Pinellas uses a process called waste-to-energy to get rid of its trash. The garbage is incinerated at a plant on 118 Avenue and the energy created during that process is then sold to Duke Energy.
The county awarded a service contract to Veolia ES Pinellas in 2007 to run the county’s waste-to-energy program. In 2012 Veolia was dissolved into Green Conversion Systems, which has been running the program since.
In September, 2012 the county determined the contract GCS was operating under was no longer viable and began the process of opening bidding for a new contract. According to lawsuit documents, GCS would be considered during the request for proposal.
That didn’t happen.
Two companies were chosen based on numeric criteria on performance and financial backing – Wheelabrator Technologies Inc., which is owned by Waste Management, and Covanta. GCS scored the lowest of four companies.
The lawsuit seeks to force the county to consider GCS for a new contract to continue waste-to-energy operations in Pinellas County under a ten-year, nearly $1 billion contract.
According to the lawsuit, GCS alleges the county chose the two companies to bid for the contract with bias.

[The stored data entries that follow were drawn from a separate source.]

## Mg15 Mn1 O32 Si8 (space group R-3m)
r²SCAN0 results
remark: the magnetic order is undecided
net magnetization: 0.09 μB per atom

## Sr3Ga2O6 (space group R-3c)
HSEsol results
volume: 15.7 Å³/atom

## B16 Cu1 O48 Sr7 Zr8 (space group P1)
PBEsol results
mass density: 4.11 g/cm3
E_compound − E_competing phases: 64 meV atom⁻¹

## Cu2 Se2 Si1 Te2 Zn1 (space group C2), (100) surface
r²SCAN+rVV10 results
remark: may be polar
surface energy: 0.83 J/m²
Simulation summary

When hexagonal intermetallic Ba₅Ga₆ (No. 187) (at the lattice parameters of Ba₅Al₆) is calculated with SCAN+rVV10, the density of states within about 0.4 eV of the Fermi level is 0.582 states/eV per atom. When Rb2VI5Br (I4mm) is calculated with HSE06, the computed band gap is 1.01 eV.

DFT results

TM run on Sc₆Se₃Te₂O in C2/m, monoclinic (remark: doubtful: it includes the strain energy of another functional's geometry) finished: energy of mixing from Sc2SeTe and Sc2SeO in the R-3m structure = 79.44 meV/atom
Simulation summary

## clean wz-ZnO(10-10) surface, surface Zn atom (bonded to O, and to 2 N of the adsorbate; 1.5 Å above the adsorbate-free surface's top heavy atom) beside the adsorbed product of the step Hf(NMe2)3* → Hf(NMe2)2* + NMe2* (earlier: Hf(NMe2)4 dissociates at its bond to NMe2), areal coverage of 0.75 per square nanometer
PBEsol ΔSCF on r2SCAN+rVV10 geometries results
remark: its lab check passed, but had no case like this; its calibration, in a metal, may not carry over; the product may have lower forms
Zn 2p3/2 XPS binding energy referred to the vacuum level of the surface before adsorption and calibrated to a single measured peak: 1027.34 eV

## bare a-InGaZnO4, surface Zn atom (bonded to 3 O, and to F of the adsorbate; 1.6 Å below the adsorbate-free surface's top heavy atom) beside intact adsorbed BF3, areal coverage of 0.86 per square nanometer
PBEsol ΔSCF on r2SCAN+rVV10 geometries results
remark: its lab check passed, but had no case like this; one small patch, and a learned potential made the glass; its calibration, in a metal, may not carry over
Zn 2p3/2 XPS binding energy referred to the vacuum level of the surface before adsorption and calibrated to a single measured peak: 1027.50 eV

Computed values

Compound	Symmetry	Case	Method	Remark	Result
diamond cubic Si	-	Ag_Si, charge state -1, S = 1, approximately C_3v symmetry	HSE06 hybrid DFT	the ground state is unsure	total spin population on the Ag atoms 0.32 electrons; total spin population on the Si atoms 1.68 electrons
ZnGaInO4	P2/m	Ag_Ga, row-ordered Ga/Zn, charge state +1, S = 1/2, approximate Cs symmetry	PBEsol on HSE06 geometries	-	total spin population on the Ag atoms 0.13 electrons; total spin population on the Ga atoms -0.01 electrons; total spin population on the In atoms 0.00 electrons; total spin population on the O atoms 0.79 electrons; total spin population on the Zn atoms 0.09 electrons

“This Complaint details a scheme developed and implemented by the County to fraudulently induce GCS into an amendment of its service contract based upon the County’s false representation that GCS would be permitted to participate in a full and fair procurement process. Instead, throughout the course of the procurement process, the County exhibited substantial bias against GCS, engaged in misrepresentations relating to GCS, breached the terms of the service agreement between them, and failed to follow the requirements of its own procurement procedure.”

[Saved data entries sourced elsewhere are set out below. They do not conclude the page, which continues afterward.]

Q: What does DFT-r2SCAN give for Ti4GeN3 (10-11) in P63/mmc, hexagonal?
A: The surface energy σ is 1.8 J/m^2.

Q: What does DFT-r2SCAN give for Li2PtAl (110) in F-43m, cubic?
A: The surface energy σ is 1.1 J/m^2.

Task: estimate the DFT-r2SCAN result for Zr3Ga5 (110) in Cmcm, orthorhombic.
Answer: surface energy σ 1.5 J/m^2

Task: estimate the DFT-r2SCAN result for Ni3FeSe4 (221) in P-43m, cubic.
Answer: surface energy σ 0.6 J/m^2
Computed values

When TlMo3Se3 [P6_3/m] is calculated with DFT-r2SCAN, the shear modulus is 20.5 GPa, the modulus of elasticity is 52.7 GPa, the Poisson's ratio ν is 0.28, the mass per unit volume is 7.45 g/cm³, the modulus of hydrostatic compression is 31.7 GPa and the universal anisotropy index A^U is 4.6.
We ran r2SCAN+rVV10 on MnSn3Te4 [Cmmm] and found that its shear modulus is 28.2 GPa, its modulus of elasticity is 71.0 GPa, its Poisson's ratio ν is 0.26, its mass per unit volume is 6.41 g/cm³, its modulus of hydrostatic compression is 49.0 GPa and its universal anisotropy index A^U is 1.9.
When V3Cr2Ru [P4/mmm] is calculated with DFT-r2SCAN, the shear modulus is 95.7 GPa, the modulus of elasticity is 242 GPa, the Poisson's ratio ν is 0.27, the mass per unit volume is 7.71 g/cm³, the modulus of hydrostatic compression is 172 GPa and the universal anisotropy index A^U is 0.55.
We ran DFT-r2SCAN on YAuSb [P6_3/mmc] and found that its shear modulus is 34.9 GPa, its modulus of elasticity is 91.3 GPa, its Poisson's ratio ν is 0.31, its mass per unit volume is 9.17 g/cm³, its modulus of hydrostatic compression is 75.6 GPa and its universal anisotropy index A^U is 0.59.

Among its complaints is that the county incorrectly scored GCS. The company lost significant points based on financial viability. But in September 2012 a presentation to county commissioners during a public meeting stated that GCS had “substantial financial backing and access to technical resources that would benefit the facility.”
The company also alleges that if financial concerns are limiting the county’s confidence in GCS, the same concerns should also exist for one of the two top bidders in the procurement process.
Wheelabrator is in the process of being sold by its parent company Waste Management Inc. for $1.94 billion to Energy Capital Partners.
When that sale will be complete is unknown, but in a statement, Wheelabrator claims the sale is merely a change in ownership, not operation and therefore, “customers will receive the same continued excellent services they have received in the past.”
The county’s low scores for GCS are also based on performance measures. However, GCS claims in its lawsuit that it exceeded performance standards in its existing contract including electric sales and metal recovery.
They also boast high environmental standards. So far this year, no environmental violations have been reported compared to 2009-2012 when 1,290 emissions violations were reported.
GCS was even paid a series of bonuses at $125,000 a piece for meeting benchmarks.
The company is seeking more than $200 million in damages and reconsideration in the bidding process.
Officials in the county wouldn’t comment on the process because of ongoing litigation.